One summer, a massive, season-long, catastrophically damaging fire got started when some teenagers were playing with fireworks. It hit some dry grass and weeds, the wind blew, and millions of dollars of damage resulted. Central Washington bans most fireworks and even campfires for long stretches because the threat of fire runs so high.
Nicaraguans also love their fireworks. I mean love them. They spend more than they can afford on them and shoot them off from December 1 to January 1, non-stop (come visit if you think I’m exaggerating here). But we don’t have forest fires in Managua, even though the rain stops falling at the beginning of December and won’t return until May–by which time we’re praying hard for it.
At the risk of growing too fond of my analogy here, we choose both
1)whether we make the wind blow strong by looking to assign blame and making certain the other person Knows. When. They. Were. Wrong. or seeking to accept responsibility while forgiving freely and simply letting things go. Not everything has to be settled and resolved with forty-six percent of the blame placed on you, twenty percent for the kids and a mere thirty-four percent on me. That’s the wind. That blows.
2)whether the grass and trees and undergrowth are green and lush and can safely withstand sparks, by showing kindness and patience and gentleness even when the other person is wrong or, I’m going to say most importantly, EVEN WHEN WE KNOW THE OTHER PERSON IS WRONG AND WON’T ADMIT IT.

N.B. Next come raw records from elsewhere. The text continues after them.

Relaxed structures: Im-3m W(100) on P42/mnm CoGa3(100)

4 cells of W(100) on 1 of CoGa3(100), with [010] along [010]; the film is strained by +0.6% and −2.5% in the plane and +0.8% along its normal. The learned potential PET-MAD placed the film on the substrate, for up to three pairs of terminations. DFT then relaxed up to 6 Å on each side of the interface, with the rest of the substrate held and the rest of the film rigid, and the same atoms of each slab alone.

The interface (8 Co, 24 Ga and 32 W atoms), relaxed in r2SCAN+rVV10:
64
Lattice="6.1609 0 0 0 6.3547 0 0 0 38.4" pbc="T T F"
Ga 0.929 1.575 7.375
Ga 0.928 4.783 7.375
Co 5.425 0.004 7.476
Ga 3.896 1.667 8.129
Ga 3.894 4.695 8.13
Co 2.094 3.179 8.586
Ga 6.078 3.181 9.474
Ga 6.082 0 9.565
Ga 2.181 1.614 10.406
Ga 2.185 4.742 10.406
Co 4.008 3.176 10.457
Co 0.966 0 11.634
Ga 5.197 1.536 11.628
Ga 5.197 4.819 11.625
Ga 3.08 0 12.57
Ga 3.08 3.177 12.57
Ga 0.913 1.549 13.525
Ga 0.912 4.805 13.523
Co 5.208 0 13.555
Ga 4.226 1.815 14.695
Co 2.145 3.178 14.666
Ga 4.225 4.542 14.696
Ga 5.96 0.001 15.787
Ga 0.097 3.179 15.901
Ga 2.225 1.472 16.226
Ga 2.224 4.884 16.227
Co 4.102 3.179 16.85
Co 1.155 0.002 17.665
Ga 5.772 1.706 18.323
Ga 5.771 4.654 18.321
Ga 2.974 1.559 18.598
Ga 2.974 4.801 18.598
W 4.438 3.18 20.05
W 1.293 0.003 20.075
W 4.499 0.003 20.141
W 1.311 3.18 20.091
W 2.888 1.591 21.579
W 5.979 1.602 21.633
W 2.888 4.771 21.579
W 5.979 4.759 21.633
W 1.36 0.004 23.231
W 4.433 0.004 23.232
W 1.355 3.181 23.23
W 4.429 3.181 23.229
W 2.897 1.593 24.779
W 5.976 1.593 24.788
W 2.897 4.77 24.779
W 5.976 4.77 24.788
W 1.356 0.004 26.398
W 4.436 0.004 26.398
W 1.356 3.181 26.398
W 4.436 3.181 26.398
W 2.897 1.593 27.957
W 5.977 1.593 27.957
W 2.897 4.77 27.957
W 5.977 4.77 27.957
W 1.358 0.004 29.611
W 4.439 0.004 29.611
W 1.358 3.182 29.611
W 4.439 3.182 29.611
W 2.904 1.592 31.032
W 5.984 1.592 31.032
W 2.904 4.769 31.032
W 5.984 4.769 31.032

The slab of P42/mnm CoGa3(100) alone (8 Co and 24 Ga atoms), relaxed in r2SCAN+rVV10:
32
Lattice="6.1609 0 0 0 6.3547 0 0 0 25.6" pbc="T T F"
Ga 0.929 1.575 7.004
Ga 0.928 4.783 7.003
Co 5.425 0.004 7.105
Ga 3.896 1.667 7.757
Ga 3.894 4.695 7.759
Co 2.094 3.179 8.215
Ga 6.078 3.181 9.103
Ga 6.082 0 9.194
Ga 2.181 1.614 10.035
Ga 2.185 4.742 10.035
Co 4.008 3.176 10.086
Co 0.966 0 11.263
Ga 5.197 1.536 11.256
Ga 5.197 4.819 11.253
Ga 3.08 0 12.199
Ga 3.08 3.177 12.199
Ga 0.945 1.567 13.124
Ga 0.949 4.79 13.133
Co 5.205 6.346 13.159
Ga 4.088 1.683 14.35
Co 2.174 3.171 14.345
Ga 4.019 4.725 14.392
Ga 0.088 -0.001 15.229
Ga 0.058 3.204 15.302
Ga 2.142 1.693 16.272
Co 4.106 3.184 16.272
Ga 2.254 4.682 16.509
Co 0.893 0.01 17.323
Ga 5.147 1.351 17.482
Ga 5.398 4.778 17.5
Ga 2.72 0.596 18.628
Ga 3.328 3.185 18.726

The strained slab of Im-3m W(100) alone (32 W atoms), relaxed in r2SCAN+rVV10:
32
Lattice="6.1609 0 0 0 6.3547 0 0 0 24" pbc="T T F"
W 1.576 0.211 6.542
W 1.273 2.976 6.542
W 4.657 3.388 6.542
W 4.353 6.154 6.542
W 2.99 1.617 8.044
W 6.02 1.571 8.044
W 2.939 4.748 8.044
W 6.07 4.794 8.044
W 1.431 0.016 9.646
W 1.418 3.171 9.646
W 4.511 3.193 9.646
W 4.498 6.349 9.646
W 2.964 1.593 11.225
W 6.045 1.594 11.225
W 2.965 4.772 11.225
W 6.044 4.771 11.225
W 1.424 0.005 12.829
W 4.505 0.005 12.829
W 1.424 3.182 12.829
W 4.505 3.182 12.829
W 2.965 1.594 14.388
W 6.045 1.594 14.388
W 2.965 4.771 14.388
W 6.045 4.771 14.388
W 1.427 0.006 16.042
W 4.507 0.006 16.042
W 1.427 3.183 16.042
W 4.507 3.183 16.042
W 2.972 1.593 17.464
W 6.052 1.593 17.464
W 2.972 4.77 17.464
W 6.052 4.77 17.464

The interface (8 Co, 24 Ga and 32 W atoms), relaxed in r2SCAN+rVV10:
64
Lattice="6.1609 0 0 0 6.3547 0 0 0 38.4" pbc="T T F"
Ga 3.028 3.172 7.112
Ga 3.258 0.029 7.288
Ga 0.927 1.476 8.264
Ga 0.918 4.862 8.258
Co 5.282 6.353 8.447
Ga 4.003 1.695 9.392
Ga 3.999 4.654 9.376
Co 2.089 3.175 9.527
Ga 6.128 3.181 10.436
Ga 6.136 6.352 10.513
Ga 2.131 1.645 11.389
Co 4.021 3.177 11.421
Ga 2.136 4.711 11.385
Co 0.956 0 12.593
Ga 5.228 1.55 12.616
Ga 5.228 4.804 12.616
Ga 3.08 0 13.549
Ga 3.08 3.177 13.549
Co 5.218 0.001 14.47
Ga 0.971 1.634 14.458
Ga 0.971 4.721 14.457
Ga 4.123 1.655 15.728
Ga 4.122 4.702 15.727
Co 2.279 3.178 15.754
Ga 0.152 6.353 16.459
Ga 0.265 3.176 16.892
Co 4.268 3.181 17.555
Ga 2.358 1.838 18.045
Ga 2.357 4.523 18.044
Co 1.095 0.004 18.458
Ga 4.96 1.393 18.822
Ga 4.96 4.97 18.822
W 0.376 3.182 20.148
W 3.056 0.004 20.196
W 3.302 3.182 20.275
W 0.171 0.004 20.502
W 4.79 1.617 21.834
W 4.79 4.747 21.834
W 1.737 1.612 21.899
W 1.737 4.752 21.899
W 0.183 0.005 23.498
W 3.269 0.005 23.468
W 0.186 3.182 23.463
W 3.28 3.182 23.469
W 1.724 1.594 25.044
W 4.804 1.594 25.039
W 1.724 4.77 25.044
W 4.804 4.77 25.039
W 0.185 0.005 26.648
W 3.265 0.005 26.648
W 0.185 3.182 26.648
W 3.265 3.182 26.648
W 1.726 1.593 28.207
W 4.806 1.593 28.207
W 1.726 4.771 28.207
W 4.806 4.771 28.207
W 0.188 0.005 29.862
W 3.268 0.005 29.862
W 0.188 3.183 29.862
W 3.268 3.183 29.862
W 1.733 1.593 31.283
W 4.813 1.593 31.283
W 1.733 4.77 31.283
W 4.813 4.77 31.283

The slab of P42/mnm CoGa3(100) alone (8 Co and 24 Ga atoms), relaxed in r2SCAN+rVV10:
32
Lattice="6.1609 0 0 0 6.3547 0 0 0 25.6" pbc="T T F"
Ga 3.028 3.172 6.981
Ga 3.258 0.029 7.158
Ga 0.927 1.476 8.134
Ga 0.918 4.862 8.127
Co 5.282 6.353 8.316
Ga 3.999 4.654 9.245
Ga 4.003 1.695 9.262
Co 2.089 3.175 9.396
Ga 6.128 3.181 10.306
Ga 6.136 6.352 10.382
Ga 2.131 1.645 11.258
Co 4.021 3.177 11.29
Ga 2.136 4.711 11.254
Co 0.956 0 12.462
Ga 5.228 1.55 12.485
Ga 5.228 4.804 12.485
Ga 3.08 0 13.418
Ga 3.08 3.177 13.418
Ga 0.974 1.576 14.339
Ga 0.974 4.777 14.337
Co 5.209 0 14.371
Ga 4.035 1.636 15.583
Co 2.195 3.177 15.582
Ga 4.033 4.72 15.583
Ga 0.211 6.353 16.382
Ga 0.099 3.179 16.49
Co 4.111 3.178 17.433
Ga 2.277 1.687 17.82
Ga 2.279 4.669 17.823
Co 0.794 0.001 18.517
Ga 5.287 1.573 18.599
Ga 5.288 4.782 18.6

The interface (8 Co, 24 Ga and 32 W atoms), relaxed in r2SCAN+rVV10:
64
Lattice="6.1609 0 0 0 6.3547 0 0 0 38.4" pbc="T T F"
Ga 3.22 0.008 7.072
Ga 0.973 1.493 7.989
Ga 0.966 4.848 7.987
Co 5.306 6.353 8.118
Ga 3.977 1.74 8.975
Ga 3.974 4.611 8.969
Co 2.08 3.175 9.249
Ga 6.116 3.18 10.128
Ga 6.099 6.354 10.206
Ga 2.146 1.627 11.075
Co 4.02 3.177 11.096
Ga 2.151 4.729 11.071
Co 0.959 0 12.293
Ga 5.2 1.537 12.285
Ga 5.198 4.819 12.282
Ga 3.08 0 13.221
Ga 3.08 3.177 13.221
Co 5.164 0.001 14.199
Ga 0.894 1.565 14.176
Ga 0.914 4.814 14.191
Co 2.153 3.187 15.292
Ga 4.303 1.891 15.355
Ga 3.805 4.858 15.589
Ga 6.067 6.198 16.32
Ga 0.177 3.372 16.594
Ga 2.172 1.348 16.668
Co 4.084 3.217 17.345
Co 1.098 0.082 18.253
Ga 2.653 4.802 18.542
Ga 5.407 4.986 18.788
Ga 5.464 1.904 18.855
Ga 2.426 2.001 19.053
W 3.912 0.301 20.509
W 0.793 0.353 20.543
W 3.96 3.534 20.468
W 0.841 3.594 20.53
W 2.368 1.95 22.012
W 5.444 1.96 22.016
W 2.372 5.125 22.041
W 5.443 5.132 22.05
W 3.903 0.363 23.648
W 0.829 3.542 23.65
W 3.909 3.533 23.641
W 0.825 0.371 23.655
W 2.362 1.958 25.202
W 5.441 1.957 25.203
W 2.361 5.134 25.206
W 5.44 5.133 25.207
W 0.821 0.367 26.817
W 3.901 0.367 26.817
W 0.821 3.545 26.817
W 3.901 3.545 26.817
W 2.361 1.956 28.376
W 5.442 1.956 28.376
W 2.361 5.134 28.376
W 5.442 5.134 28.376
W 0.823 0.368 30.03
W 3.904 0.368 30.03
W 0.823 3.546 30.03
W 3.904 3.546 30.03
W 2.368 1.955 31.451
W 5.449 1.955 31.451
W 2.368 5.133 31.451
W 5.449 5.133 31.451

The slab of P42/mnm CoGa3(100) alone (8 Co and 24 Ga atoms), relaxed in r2SCAN+rVV10:
32
Lattice="6.1609 0 0 0 6.3547 0 0 0 25.6" pbc="T T F"
Ga 3.22 0.008 6.649
Ga 0.973 1.493 7.567
Ga 0.966 4.848 7.564
Co 5.306 6.353 7.696
Ga 3.974 4.611 8.546
Ga 3.977 1.74 8.552
Co 2.08 3.175 8.826
Ga 6.116 3.18 9.706
Ga 6.099 6.354 9.783
Ga 2.151 4.729 10.648
Ga 2.146 1.627 10.652
Co 4.02 3.177 10.673
Co 0.959 0 11.87
Ga 5.2 1.537 11.862
Ga 5.198 4.819 11.859
Ga 3.08 0 12.798
Ga 3.08 3.177 12.798
Ga 0.947 1.583 13.725
Ga 0.947 4.771 13.724
Co 5.203 6.354 13.764
Ga 4.046 1.64 14.98
Co 2.184 3.177 14.957
Ga 4.047 4.713 14.98
Ga 0.178 -0.001 15.797
Ga 0.1 3.176 15.938
Co 4.143 3.177 16.813
Ga 2.245 1.764 17.12
Ga 2.244 4.591 17.117
Co 0.92 0 17.884
Ga 5.256 1.465 18.016
Ga 5.256 4.889 18.016
Ga 2.94 6.351 19.013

That is certainly the most difficult time to be kind for most of us. We’ve just had a fight, you were wrong and a jerk, you won’t admit to either, and now I’m going to look for ways to serve you? Yes. I am. I’m going to pray for grace and extend grace. ]Because I want this marriage to last fifty years, not twenty-five.
My other choice, the dry ground, is to refuse to budge when I know I’m right. We may stop talking about it, but I’m not letting it go. Those add up. They feel justified and they add up. They dry things out. They create tinder and kindling everywhere. Those fireworks the kids shot in Wenatchee would have done no harm in Managua. We choose, daily, whether to create an environment in which conflict can burst into something horrible and frightening or simply splutter out with no harm done.
No one likes each other every day for twenty-five years. Or if anyone does, I haven’t met them. Conflict happens, frequently for some, rarely for others, but conflict itself isn’t and needs not be a threat to relationship. Avoiding any conflict, in my opinion, is dangerous and unhealthy. Doing so really just means we’re storing them up for later. Later won’t be pretty.
Therefore, we create an environment of kindness and grace so that any given conflict is only that conflict and not everything that has ever offended either of you since the moment you met. We discuss things and let them go. We keep serving and caring for the ones we love, even when we have trouble liking them.
*If she is awake during the night, that usually means I’ve messed up.
**I’m talking about love, not sex. That’s a different post…that isn’t coming anytime soon.
***Unless, of course, you’ve lived in a really bad air pollution environment, like we did in Los Angeles in the 80’s or my friends recently did in China, when the majority of days are smog alerts.